String#each_*slice* methods (like Enumerable#each_slice)

Started by"Aaron D. Gifford" <astounding@gmail.com>
First post2011-04-06 12:52 -0500
Last post2011-04-06 18:33 -0500
Articles 5 — 3 participants

Back to article view | Back to comp.lang.ruby


Contents

  String#each_*slice* methods (like Enumerable#each_slice) "Aaron D. Gifford" <astounding@gmail.com> - 2011-04-06 12:52 -0500
    Re: String#each_*slice* methods (like Enumerable#each_slice) Quintus <sutniuq@gmx.net> - 2011-04-06 13:42 -0500
      Re: String#each_*slice* methods (like Enumerable#each_slice) "Aaron D. Gifford" <astounding@gmail.com> - 2011-04-06 13:49 -0500
        Re: String#each_*slice* methods (like Enumerable#each_slice) "Aaron D. Gifford" <astounding@gmail.com> - 2011-04-06 14:09 -0500
    Re: String#each_*slice* methods (like Enumerable#each_slice) 7stud -- <bbxx789_05ss@yahoo.com> - 2011-04-06 18:33 -0500

#2389 — String#each_*slice* methods (like Enumerable#each_slice)

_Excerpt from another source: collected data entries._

the reaction MoO(CH3)Cl2* → MoOCl2* + CH3* on Mo(110) by harmonic transition-state theory on rev-vdW-DF2 (remark: this method missed its lab check on barriers; a bond is so stretched that an adsorbate may be little more than its pieces; the barrier may be far too high, as the path may not begin at the reactant's lowest pose; further bonds break past the saddle) → decadic logarithm of the forward rate coefficient in s⁻¹ at 200 °C 9.1, decadic logarithm of the forward rate coefficient in s⁻¹ at 300 °C 9.7, decadic logarithm of the forward rate coefficient in s⁻¹ at 400 °C 10.1
step from cyclo[C(CHCH)CHCHCHCHCH]* and O* (initial state) to cyclo[C(CHC)CHCHCHCHCH]* and OH* (final state) on the Ru(10-15) facet by harmonic transition-state theory on RPBE//rev-vdW-DF2 → log10 k_fwd (s⁻¹ per site, unit coverages) at 200 °C -0.5, log10 k_fwd (s⁻¹ per site, unit coverages) at 300 °C 1.9, log10 k_fwd (s⁻¹ per site, unit coverages) at 400 °C 3.6, common logarithm of the rate constant of the back reaction in s⁻¹ per site, at 300 °C and unit coverages 0.8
Formula & Space group & System & experimental value & Functional & Remark & Result \\
\hline
rhombohedral Mg2AlGa3O8 & R-3m, no. 166 & - & - & HSE06 & - & ω_max(Γ) of the simulation cell 723.2 1/cm; mixing energy relative to MgAl2O4 and MgGa2O4 in the Fd-3m structure 5.463 meV atom⁻¹ \\
tetragonal YC2 & - & +2% biaxial strain in (001), no Poisson relaxation & - & SOGGA & - & lowest Γ-point phonon frequency excluding acoustic modes (imaginary reported as negative) 313.1 1/cm \\
orthorhombic Sc3GaO & Pmmm, no. 47 & - & - & PBEsol & - & volume per atom 16.3 A^3/atom \\
Hg3STeSe & P21 & - & - & optPBE-vdW & - & formation energy -0.10 eV per atom \\
anatase TiO2 & I41/amd, no. 141 & - & formation enthalpy -224.6 kcal/mol (anatase, 298 K) & RPA@r2SCAN & - & formation energy -3.19 eV per atom \\
SrGeS2 & R-3m & - & - & PBEsol & - & elastic Debye temperature θD 349.9 K \\
tetragonal BeZn2CdSe4 & P-42m, no. 111 & - & - & evGW@r2SCAN & - & computed E_gap 3.04 eV \\
rhombohedral Cs3TlF4 & R3m, no. 160 & (0001)-plane biaxial strain: +2% & - & GW (G₀W₀@r2SCAN) & - & computed minimum direct energy gap 7.324 eV \\
VS2IBr & P-1 & on the lattice of NbS2IBr & - & DD-PBE0+SOC & - & computed minimum direct energy gap 1.908 eV \\
MgAl2O4 spinel & Fd-3m & -1.6% biaxial strain in the (111) plane & unstrained MgAl2O4 (cubic spinel, Fd-3m): highest zone-centre phonon 768 cm⁻¹ (single crystal, confocal Raman) & r2SCAN & without LO-TO splitting & highest optical phonon frequency at Γ 797 1/cm \\
orthorhombic ordered BeTe0.75Se0.25 & Amm2, no. 38 & - & - & HSE06 & - & computed minimum direct energy gap 2.752 eV \\
rhombohedral RbCd2BO3Cl2 & R32, no. 155 & - & - & PBEsol & - & formation energy -1.70 eV per atom \\
trigonal Pt3MoSe2Te6 & P3m1, no. 156 & - & - & LDA & - & N(E) within ~0.4 eV of EF 0.475 states/eV per atom \\
monoclinic Al3GaAs2Sb2 & C2, no. 5 & - & - & MACE-MPA-0 (machine-learned potential) & - & volume per atom 26.4 A^3/atom \\
NaLa2TaO6 & P21/c & - & - & r2SCAN & - & a-axis length 5.692 Å; cell length b 5.974 Å; cell parameter along the c axis 9.883 Å; D_calc 6.912 g/cm3; average nearest-neighbor distance 2.101 Å; β (conventional cell) 124.3 deg \\
tetragonal BaAl2GaSi & I4mm, no. 107 & - & - & r2SCAN & - & N(E) within ~0.4 eV of EF 0.396 states/eV per atom; ω_max(Γ) of the simulation cell 305.9 1/cm \\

From"Aaron D. Gifford" <astounding@gmail.com>
Date2011-04-06 12:52 -0500
SubjectString#each_*slice* methods (like Enumerable#each_slice)
Message-ID<BANLkTinMv0-L01+pwiiLc0Gruk+56B1GeQ@mail.gmail.com>
Hi,

I find I periodically need to iterate over slices of a string.
Enumerable has the useful each_slice method, but in Ruby 1.9, I don't
see an equivalent for the String class.

So I've monkey-patched String a bit like this:



## Monkeypatch String to add some each_*slice* methods:
class String
  ## Like Enumerable#each_slice() only it yields a string
  ## of chars characters (the slice):
  def each_slice(chars)
    self.scan(/.{1,#{chars}}/m).each do |s|
      yield s
    end
  end

  ## Like Enumerable#each_slice() only it yields an array
  ## of Fixnum bytes from the string (the slice):
  def each_byteslice(bytes)
    self.bytes.to_a.each_slice(bytes) do |s|
      yield s
    end
  end

  ## Like Enumerable#each_slice() only it yields a binary
  ## string of specified bytes (the slice):
  def each_bslice(bytes)
    if encoding == Encoding::BINARY
      str = self
    else
      str = self.dup.force_encoding(Encoding::BINARY)
    end
    str.scan(/.{1,#{bytes}}/m).each do |s|
      yield s
    end
  end

end



So now for the question.  Is there a better way to accomplish
something similar?  I'm not debating whether to do it as a monkey
patch or not--that's irrelevant to me. But is there a more efficient
way to slice up strings and iterate over fixed sized chunks?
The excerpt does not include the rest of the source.